The Doctrine of Equivalents After Warner-Jenkinson

by Professor Harold C. Wegner
Partner, Foley & Lardner and
former
Director, Intellectual Property Law Program
The George Washington University Law School

Washington, D.C., U. S. A.

    Warner-Jenkinson should strengthen a patent where competitors' embodiments are very close to the claim language, but only where neither estoppel nor "all elements" implications are present: Here, the doctrine of equivalents is alive and well. The 1990's move by some to completely eliminate the doctrine of equivalents is dead.

    A third party who is within the objective scope of equivalents is an infringer, even if he has independently created his own commercial embodiment. (The "equity trigger" is dead.)

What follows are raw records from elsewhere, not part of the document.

Relaxed structures: CsTlCl3

A uniaxial stress strained CsTlCl3 along [111]. Positive strain is tensile. The atoms and the rest of the lattice relaxed, so that the only stress is the imposed one.

CsTlCl3 (Fm-3m), unstable to distortion according to a learned potential, relaxed in LDA (VASP):
{"group": "Fm-3m", "cell": {"a": 10.811}, "sites": [["Cl", "24e", 0, 0, 0.2384], ["Cs", "8c", 0.25, 0.25, 0.25], ["Tl", "4a", 0, 0, 0], ["Tl", "4b", 0, 0, 0.5]]}

CsTlCl3 (Fm-3m), -3% uniaxial strain along [111], relaxed in LDA (VASP):
{"group": "R-3m", "cell": {"a": 7.748, "c": 18.164}, "sites": [["Cl", "18h", 0.0187, 0.5094, 0.7479], ["Cs", "6c", 0, 0, 0.2491], ["Tl", "3a", 0, 0, 0], ["Tl", "3b", 0, 0, 0.5]]}

CsTlCl3 (Fm-3m), -1.5% uniaxial strain along [111], relaxed in LDA (VASP):
{"group": "R-3m", "cell": {"a": 7.697, "c": 18.445}, "sites": [["Cl", "18h", 0.0172, 0.5086, 0.7471], ["Cs", "6c", 0, 0, 0.2492], ["Tl", "3a", 0, 0, 0], ["Tl", "3b", 0, 0, 0.5]]}

CsTlCl3 (Fm-3m), +1.5% uniaxial strain along [111], relaxed in LDA (VASP):
{"group": "R-3m", "cell": {"a": 7.591, "c": 19.006}, "sites": [["Cl", "18h", 0.0133, 0.5067, 0.745], ["Cs", "6c", 0, 0, 0.2523], ["Tl", "3a", 0, 0, 0], ["Tl", "3b", 0, 0, 0.5]]}

CsTlCl3 (Fm-3m), +3% uniaxial strain along [111], relaxed in LDA (VASP) (doubtful):
{"group": "R-3m", "cell": {"a": 7.545, "c": 19.287}, "sites": [["Cl", "18h", 0.0106, 0.5053, 0.7435], ["Cs", "6c", 0, 0, 0.2568], ["Tl", "3a", 0, 0, 0], ["Tl", "3b", 0, 0, 0.5]]}

CsTlCl3 (Fm-3m), +3% uniaxial strain along [111], other dimensions held, relaxed in LDA (VASP):
{"group": "R-3m", "cell": {"a": 7.645, "c": 19.287}, "sites": [["Cl", "18h", 0.0129, 0.5064, 0.7434], ["Cs", "6c", 0, 0, 0.2576], ["Tl", "3a", 0, 0, 0], ["Tl", "3b", 0, 0, 0.5]]}
Relaxed structures: Ni13In9 with Fe on 4 of 13 Ni sites and Zn on 4 of 9 In sites

The cell and atoms relaxed within their starting symmetry. The learned potential PET-MAD chose the sites of any additives.

The crystal (Fe4In5Ni9Zn4), relaxed in r2SCAN:
22
Lattice="6.4566 0.0163 -0.0972 -1.3824 6.4463 0.0019 -2.6503 -3.2472 7.3234" pbc="T T T"
Fe 4.598 1.754 0.052
Fe 3.936 -0.462 1.126
Ni 0.677 2.272 1.121
In 4.957 4.219 1.166
Zn 1.548 0.039 1.792
Fe 3.24 2.129 2.043
Zn -0.81 0.823 2.403
In 1.362 4.098 2.757
Ni 5.12 -1.487 3.344
Ni -0.887 3.036 3.434
Fe 3.352 0.235 3.55
Ni 1.274 1.57 3.634
Zn 0.846 -0.989 4.539
Ni -0.909 0.723 4.783
In 3.551 2.663 4.876
In 0.266 2.764 5.739
In -2.377 -1.004 5.905
Ni 2.068 0.711 5.877
Ni -0.27 -2.343 7.023
Zn -0.054 0.126 7.103
Ni 3.731 -3.203 7.223
Ni -1.984 1.574 7.243
Relaxed crystal structures

IrTe2Br (Pmma), relaxed in r2SCAN+rVV10:
{"group": "Pmma", "cell": {"a": 8.559, "b": 3.969, "c": 6.954}, "sites": [["Ir", "2a", 0, 0, 0], ["Te", "4j", 0.0874, 0.5, 0.2305], ["Br", "2e", 0.25, 0, 0.8109]]}

NaYbTeBr (P4/mmm), relaxed in r2SCAN+rVV10:
{"group": "P4/mmm", "cell": {"a": 4.364, "c": 6.069}, "sites": [["Yb", "1a", 0, 0, 0], ["Te", "1c", 0.5, 0.5, 0], ["Br", "1b", 0, 0, 0.5], ["Na", "1d", 0.5, 0.5, 0.5]]}

IrTeBr (P42/mmc), relaxed in r2SCAN+rVV10:
{"group": "P4_2/mmc", "cell": {"a": 7.776, "c": 5.284}, "sites": [["Ir", "4j", 0.2588, 0, 0], ["Te", "4l", 0.2123, 0, 0.5], ["Br", "4k", 0.2265, 0.5, 0.5]]}

LuTeBr (P4/mmm), relaxed in r2SCAN+rVV10:
{"group": "P4/mmm", "cell": {"a": 4.219, "c": 5.443}, "sites": [["Lu", "1a", 0, 0, 0], ["Te", "1c", 0.5, 0.5, 0], ["Br", "1b", 0, 0, 0.5]]}

Bi3CuTe4Br2 (P31m), relaxed in r2SCAN+rVV10:
{"group": "P31m", "cell": {"a": 7.556, "c": 6.905}, "sites": [["Bi", "3c", 0.6775, 0, 0], ["Te", "3c", 0.3293, 0, 0.2608], ["Te", "1a", 0, 0, 0.7349], ["Br", "2b", "1/3", "2/3", 0.7434], ["Cu", "1a", 0, 0, 0.3643]]}

AgBi3Te4Br2 (C2/m), relaxed in r2SCAN+rVV10:
{"group": "C2/m", "cell": {"a": 22.486, "b": 4.334, "c": 7.308, "beta": 110.52}, "sites": [["Bi", "2a", 0, 0, 0], ["Bi", "4i", 0.6631, 0, 0.0162], ["Ag", "2d", 0, 0.5, 0.5], ["Te", "4i", 0.5875, 0, 0.2749], ["Te", "4i", 0.9151, 0, 0.2606], ["Br", "4i", 0.2513, 0, 0.2558]]}

PtTeBr (P42/mmc), relaxed in r2SCAN+rVV10:
{"group": "P4_2/mmc", "cell": {"a": 7.555, "c": 5.65}, "sites": [["Pt", "4j", 0.2523, 0, 0], ["Te", "4l", 0.2317, 0, 0.5], ["Br", "4k", 0.2381, 0.5, 0.5]]}

BiPt2TeBr2 (Pmmm), relaxed in r2SCAN+rVV10:
{"group": "Pmmm", "cell": {"a": 7.712, "b": 7.603, "c": 5.653}, "sites": [["Pt", "2i", 0.2586, 0, 0], ["Pt", "2n", 0, 0.2552, 0.5], ["Bi", "2m", 0, 0.2329, 0], ["Te", "2j", 0.2223, 0, 0.5], ["Br", "2o", 0.5, 0.2493, 0], ["Br", "2l", 0.2299, 0.5, 0.5]]}

Relaxed structures: PtSeTe

Films of PtSeTe with (11-20) faces were cut to different thicknesses. Each has the bulk's composition, and bare surfaces. The in-plane lattice was held at the bulk's, and all atoms relaxed.

PtSeTe (P-3m1), relaxed in PBE (Quantum ESPRESSO):
{"group": "P-3m1", "cell": {"a": 3.955, "c": 10.368}, "sites": [["Pt", "1a", 0, 0, 0], ["Pt", "1b", 0, 0, 0.5], ["Se", "2d", "1/3", "2/3", 0.6169], ["Te", "2d", "1/3", "2/3", 0.1391]]}

The (11-20) surface of PtSeTe (P-3m1), 3.9 Å film, relaxed in PBE (Quantum ESPRESSO):
12
Lattice="10.366 0 0 0 6.8509 0 0 0 14.9599" pbc="T T F"
Te 8.878 1.996 6.289
Te 1.488 4.855 6.289
Pt 0 0 6.937
Se 3.546 1.757 7.023
Se 6.82 5.094 7.023
Pt 5.183 0 7.305
Pt 5.183 3.425 7.655
Se 6.82 1.669 7.937
Se 3.546 5.182 7.937
Pt 0 3.425 8.023
Te 1.488 1.43 8.671
Te 8.878 5.421 8.671

The (11-20) surface of PtSeTe (P-3m1), 5.9 Å film, relaxed in PBE (Quantum ESPRESSO):
18
Lattice="10.366 0 0 0 6.8509 0 0 0 16.9199" pbc="T T F"
Te 8.912 1.256 6.538
Te 1.454 5.594 6.538
Se 3.919 1.338 6.694
Pt 0 3.425 6.674
Se 6.447 5.513 6.694
Pt 5.183 3.425 6.826
Pt 0 0 8.46
Pt 5.183 0 8.46
Se 6.663 2.105 8.46
Te 1.638 2.175 8.46
Se 3.703 4.746 8.46
Te 8.728 4.676 8.46
Pt 5.183 3.425 10.094
Se 3.919 1.338 10.226
Pt 0 3.425 10.246
Se 6.447 5.513 10.226
Te 8.912 1.256 10.382
Te 1.454 5.594 10.382

The (11-20) surface of PtSeTe (P-3m1), 7.8 Å film, relaxed in PBE (Quantum ESPRESSO):
24
Lattice="10.366 0 0 0 6.8509 0 0 0 18.8798" pbc="T T F"
Te 9.333 1.044 6.147
Te 1.033 5.807 6.147
Pt 0 3.425 6.559
Se 4.021 1.302 6.681
Se 6.345 5.548 6.681
Pt 5.183 3.425 6.911
Pt 0 0 8.472
Pt 5.183 0 8.534
Te 1.491 2.239 8.462
Te 8.875 4.612 8.462
Se 6.525 2.146 8.564
Se 3.841 4.705 8.564
Se 3.841 1.279 10.316
Pt 5.183 3.425 10.346
Se 6.525 5.571 10.316
Te 8.875 1.186 10.418
Pt 0 3.425 10.407
Te 1.491 5.664 10.418
Pt 5.183 0 11.969
Se 6.345 2.123 12.199
Se 4.021 4.728 12.199
Pt 0 0 12.321
Te 1.033 2.382 12.733
Te 9.333 4.469 12.733

Relaxed structures: ZrSiC2

A uniaxial stress strained ZrSiC2 along [0001]. Positive strain is tensile. Indices refer to the conventional cell of the ordered crystal (R3m). The atoms and the rest of the lattice relaxed, so that the only stress is the imposed one.

ZrSiC2 (R3m), +0.75% uniaxial strain along [0001], relaxed in PBEsol (Quantum ESPRESSO):
{"group": "R3m", "cell": {"a": 3.279, "c": 17.007}, "sites": [["C", "3a", 0, 0, 0.5119], ["C", "3a", 0, 0, 0.9907], ["Si", "3a", 0, 0, 0.6239], ["Zr", "3a", 0, 0, 0.1234]]}

ZrSiC2 (R3m), +1.5% uniaxial strain along [0001], relaxed in PBEsol (Quantum ESPRESSO):
{"group": "R3m", "cell": {"a": 3.274, "c": 17.134}, "sites": [["C", "3a", 0, 0, 0.5121], ["C", "3a", 0, 0, 0.9907], ["Si", "3a", 0, 0, 0.6239], ["Zr", "3a", 0, 0, 0.1233]]}

ZrSiC2 (R3m), +2.25% uniaxial strain along [0001], relaxed in PBEsol (Quantum ESPRESSO):
{"group": "R3m", "cell": {"a": 3.268, "c": 17.26}, "sites": [["C", "3a", 0, 0, 0.0093], ["C", "3a", 0, 0, 0.4877], ["Si", "3a", 0, 0, 0.3762], ["Zr", "3a", 0, 0, 0.8768]]}

ZrSiC2 (R3m), +2.25% uniaxial strain along [0001], other dimensions held, relaxed in PBEsol (Quantum ESPRESSO):
{"group": "R3m", "cell": {"a": 3.286, "c": 17.26}, "sites": [["C", "3a", 0, 0, 0.5121], ["C", "3a", 0, 0, 0.9908], ["Si", "3a", 0, 0, 0.6237], ["Zr", "3a", 0, 0, 0.1234]]}
Relaxed crystal structures

Sr4Ta2Nb4O13 (I4/mmm), no spin, relaxed in r2SCAN:
{"group": "I4/mmm", "cell": {"a": 4.136, "c": 36.405}, "sites": [["Nb", "4c", 0, 0.5, 0], ["O", "2b", 0, 0, 0.5], ["Nb", "4e", 0, 0, 0.0541], ["O", "8g", 0, 0.5, 0.059], ["Sr", "4e", 0, 0, 0.3949], ["O", "4e", 0, 0, 0.1131], ["Ta", "4e", 0, 0, 0.166], ["O", "8g", 0, 0.5, 0.1668], ["O", "4e", 0, 0, 0.2207], ["Sr", "4e", 0, 0, 0.2875]]}

BaSrZrNbO6 (P4mm), relaxed in PBEsol:
{"group": "P4mm", "cell": {"a": 4.102, "c": 8.198}, "sites": [["Ba", "1a", 0, 0, 0], ["Sr", "1a", 0, 0, 0.5054], ["Zr", "1b", 0.5, 0.5, 0.2573], ["Nb", "1b", 0.5, 0.5, 0.7515], ["O", "1b", 0.5, 0.5, 0.999], ["O", "1b", 0.5, 0.5, 0.5105], ["O", "2c", 0.5, 0, 0.2628], ["O", "2c", 0.5, 0, 0.7496]]}

BaSrZrNbO6 (F-43m), relaxed in PBEsol:
{"group": "F-43m", "cell": {"a": 8.2}, "sites": [["Ba", "4a", 0, 0, 0], ["Sr", "4b", 0.5, 0.5, 0.5], ["Zr", "4c", 0.25, 0.25, 0.25], ["Nb", "4d", 0.75, 0.75, 0.75], ["O", "24g", 0.5046, 0.25, 0.25]]}

Relaxed structures: MgZnO2

In strained MgZnO2, one O atom in 14 was replaced by N or Cl. All runs used one cell of 28 atoms, in which the atoms and the lattice normal to the strained plane relaxed.

N substituting for O in MgZnO2 (R-3m), under +2.4% of biaxial strain in the (0001) plane ({111} on the underlying cubic axes), 1 in 14, spin-polarized, relaxed in PBEsol (VASP):
{"group": "R3", "cell": {"a": 8.147, "c": 14.373}, "sites": [["Mg", "3a", 0, 0, 0.1431], ["Mg", "9b", 0.0462, 0.8088, 0.8096], ["Mg", "9b", 0.1399, 0.4245, 0.1422], ["N", "3a", 0, 0, 0.3892], ["O", "3a", 0, 0, 0.8911], ["O", "9b", 0.0445, 0.8103, 0.0616], ["O", "9b", 0.0446, 0.8078, 0.5573], ["O", "9b", 0.1419, 0.4268, 0.8903], ["O", "9b", 0.1427, 0.4322, 0.3952], ["Zn", "3a", 0, 0, 0.6427], ["Zn", "9b", 0.0472, 0.8118, 0.312], ["Zn", "9b", 0.1435, 0.4291, 0.6432]]}

Cl substituting for O in MgZnO2 (R-3m), under +2.4% of biaxial strain in the (0001) plane ({111} on the underlying cubic axes), 1 in 14, relaxed in PBEsol (VASP):
{"group": "R3", "cell": {"a": 8.147, "c": 14.965}, "sites": [["Cl", "3a", 0, 0, 0.3862], ["Mg", "3a", 0, 0, 0.1473], ["Mg", "9b", 0.0426, 0.8087, 0.8082], ["Mg", "9b", 0.122, 0.4056, 0.1505], ["O", "3a", 0, 0, 0.8907], ["O", "9b", 0.0472, 0.8105, 0.0649], ["O", "9b", 0.0505, 0.8163, 0.5523], ["O", "9b", 0.142, 0.4291, 0.3943], ["O", "9b", 0.151, 0.424, 0.8912], ["Zn", "3a", 0, 0, 0.6421], ["Zn", "9b", 0.0461, 0.773, 0.3045], ["Zn", "9b", 0.1372, 0.4369, 0.6453]]}

Relaxed structures: Ga3AlN4

In Ga3AlN4, every N atom was replaced by As or Sb. Each began in the structure of Ga3AlN4, and the atoms and the lattice relaxed within its symmetry.

Ga3AlAs4 (P3m1), relaxed in PBE (VASP):
{"group": "P3m1", "cell": {"a": 4.052, "c": 13.338}, "sites": [["Al", "1a", 0, 0, 0.2509], ["As", "1a", 0, 0, 0.4378], ["As", "1a", 0, 0, 0.9388], ["As", "1c", "2/3", "1/3", 0.1893], ["As", "1c", "2/3", "1/3", 0.6885], ["Ga", "1a", 0, 0, 0.7515], ["Ga", "1c", "2/3", "1/3", 0.0019], ["Ga", "1c", "2/3", "1/3", 0.5013]]}

Ga3AlSb4 (P3m1), relaxed in PBE (VASP):
{"group": "P3m1", "cell": {"a": 4.387, "c": 14.448}, "sites": [["Al", "1a", 0, 0, 0.2511], ["Ga", "1a", 0, 0, 0.7516], ["Ga", "1c", "2/3", "1/3", 0.0013], ["Ga", "1c", "2/3", "1/3", 0.5019], ["Sb", "1a", 0, 0, 0.4387], ["Sb", "1a", 0, 0, 0.9385], ["Sb", "1c", "2/3", "1/3", 0.1883], ["Sb", "1c", "2/3", "1/3", 0.6887]]}

Relaxed structures: In2GaPSb2

In In2GaPSb2, every Sb atom was replaced by As or Bi. Each began in the structure of In2GaPSb2, and the atoms and the lattice relaxed within its symmetry.

In2GaPSb2 (P3m1), relaxed in r2SCAN:
{"group": "P3m1", "cell": {"a": 4.381, "c": 10.774}, "sites": [["Ga", "1c", "2/3", "1/3", 0.6671], ["In", "1a", 0, 0, 0.0116], ["In", "1b", "1/3", "2/3", 0.3197], ["P", "1b", "1/3", "2/3", 0.0825], ["Sb", "1a", 0, 0, 0.7474], ["Sb", "1c", "2/3", "1/3", 0.4216]]}

In2GaPSb2 (P3m1), relaxed in r2SCAN+D3(BJ)-ATM:
{"group": "P3m1", "cell": {"a": 4.363, "c": 10.731}, "sites": [["Ga", "1c", "2/3", "1/3", 0.6673], ["In", "1a", 0, 0, 0.0116], ["In", "1b", "1/3", "2/3", 0.3195], ["P", "1b", "1/3", "2/3", 0.0822], ["Sb", "1a", 0, 0, 0.7475], ["Sb", "1c", "2/3", "1/3", 0.4219]]}

In2GaPAs2 (P3m1), relaxed in r2SCAN:
{"group": "P3m1", "cell": {"a": 4.168, "c": 10.237}, "sites": [["As", "1a", 0, 0, 0.7406], ["As", "1c", "2/3", "1/3", 0.4273], ["Ga", "1c", "2/3", "1/3", 0.6664], ["In", "1a", 0, 0, 0.9993], ["In", "1b", "1/3", "2/3", 0.3328], ["P", "1b", "1/3", "2/3", 0.0836]]}

In2GaPBi2 (P3m1), relaxed in PBEsol:
{"group": "P3m1", "cell": {"a": 4.445, "c": 11.03}, "sites": [["Bi", "1a", 0, 0, 0.7516], ["Bi", "1c", "2/3", "1/3", 0.4212], ["Ga", "1c", "2/3", "1/3", 0.6685], ["In", "1a", 0, 0, 0.0169], ["In", "1b", "1/3", "2/3", 0.3112], ["P", "1b", "1/3", "2/3", 0.0806]]}

In2GaPBi2 (P3m1), relaxed in r2SCAN+D3(BJ)-ATM:
{"group": "P3m1", "cell": {"a": 4.452, "c": 10.996}, "sites": [["Bi", "1a", 0, 0, 0.7508], ["Bi", "1c", "2/3", "1/3", 0.4205], ["Ga", "1c", "2/3", "1/3", 0.6679], ["In", "1a", 0, 0, 0.0165], ["In", "1b", "1/3", "2/3", 0.3131], ["P", "1b", "1/3", "2/3", 0.0812]]}

In2GaPAs2 (P3m1), held on the lattice of In2GaPSb2, relaxed in r2SCAN:
{"group": "P3m1", "cell": {"a": 4.382, "c": 10.773}, "sites": [["As", "1a", 0, 0, 0.7415], ["As", "1c", "2/3", "1/3", 0.4254], ["Ga", "1c", "2/3", "1/3", 0.6642], ["In", "1a", 0, 0, 0.0009], ["In", "1b", "1/3", "2/3", 0.3335], ["P", "1b", "1/3", "2/3", 0.0845]]}

In2GaPAs2 (P3m1), held on the lattice of In2GaPSb2, relaxed in PBEsol:
{"group": "P3m1", "cell": {"a": 4.361, "c": 10.721}, "sites": [["As", "1a", 0, 0, 0.7417], ["As", "1c", "2/3", "1/3", 0.4252], ["Ga", "1c", "2/3", "1/3", 0.6647], ["In", "1a", 0, 0, 0.0011], ["In", "1b", "1/3", "2/3", 0.3329], ["P", "1b", "1/3", "2/3", 0.0844]]}
Relaxed structures: Fm-3m Al(110) on P63/mmc RhTe(10-10)

2 cells of Al(110) on 1 of RhTe(10-10), with [001] along [1-210]; the film is strained by +1.2% and +0.7% in the plane and −0.5% along its normal. The learned potential PET-MAD placed the film on the substrate, for up to three pairs of terminations. DFT then relaxed up to 6 Å on each side of the interface, with the rest of the substrate held and the rest of the film rigid, and the same atoms of each slab alone.

The interface (Al18Rh8Te8), relaxed in r2SCAN+rVV10:
34
Lattice="4.0058 0 0 0 5.6933 0 0 0 38.4" pbc="T T F"
Te 4.003 1.421 6.56
Rh 1.998 0.047 7.8
Rh 2.004 2.793 7.796
Te 4.003 4.268 8.755
Te 2.002 1.423 10.021
Rh 0.001 2.849 11.106
Rh 4.005 5.69 11.105
Te 2.003 4.27 12.283
Te 0 1.423 13.439
Rh 2.002 0.006 14.526
Rh 2.003 2.844 14.647
Te 4.005 4.28 15.685
Te 2.001 1.444 16.992
Rh 4.003 5.614 17.986
Rh 4.003 2.623 18.613
Te 2 4.303 19.14
Al 4.002 0.707 20.413
Al 4.002 3.273 20.974
Al 1.999 4.821 22.064
Al 1.999 1.857 22.2
Al 4.001 0.475 23.547
Al 4.002 3.347 23.645
Al 1.999 1.895 25.012
Al 1.999 4.757 25.005
Al 4.002 0.476 26.492
Al 4.002 3.323 26.492
Al 1.997 1.896 27.92
Al 1.997 4.743 27.92
Al 4.001 0.472 29.28
Al 4.001 3.318 29.28
Al 1.998 1.887 30.747
Al 1.998 4.734 30.747
Al 4.001 0.462 32.041
Al 4.001 3.309 32.041

The strained slab of Fm-3m Al(110) alone (Al18), relaxed in r2SCAN+rVV10:
18
Lattice="4.0058 0 0 0 5.6933 0 0 0 25.6" pbc="T T F"
Al 4.001 0.474 7.149
Al 4.001 3.321 7.149
Al 1.998 1.898 8.433
Al 1.998 4.745 8.433
Al 4.001 0.476 9.919
Al 4.001 3.323 9.919
Al 1.998 1.9 11.312
Al 1.998 4.747 11.312
Al 4.002 0.479 12.795
Al 4.002 3.325 12.795
Al 1.997 1.899 14.223
Al 1.997 4.746 14.223
Al 4.001 0.474 15.582
Al 4.001 3.321 15.582
Al 1.998 1.89 17.05
Al 1.998 4.737 17.05
Al 4 0.465 18.344
Al 4 3.311 18.344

    A patent previously thought to have a necessary scope of equivalents is greatly weakened if there has been any narrowing amendment other than one that has a contemporaneous explanation of a non-prior art basis for such narrowing: Estoppel is implied through silence.

    Any patent that includes even a trivial element unnecessary to practice the invention is very greatly weakened; even the Corning Glass exception to Pennwalt is questionable.


    Every amendment (including Preliminary Amendments and Examiner's Amendments) should be carefully thought out in terms of either (i) explaining a limited scope of estoppel; or (ii) a non-prior art basis to avoid an estoppel altogether.

    Claims to a combination of elements should be carefully scrutinized to make sure that "element 'X'" is absolutely necessary for the success of the invention and is absolutely necessary to establish patentability. (A subclaim including "element 'X'" may be added.)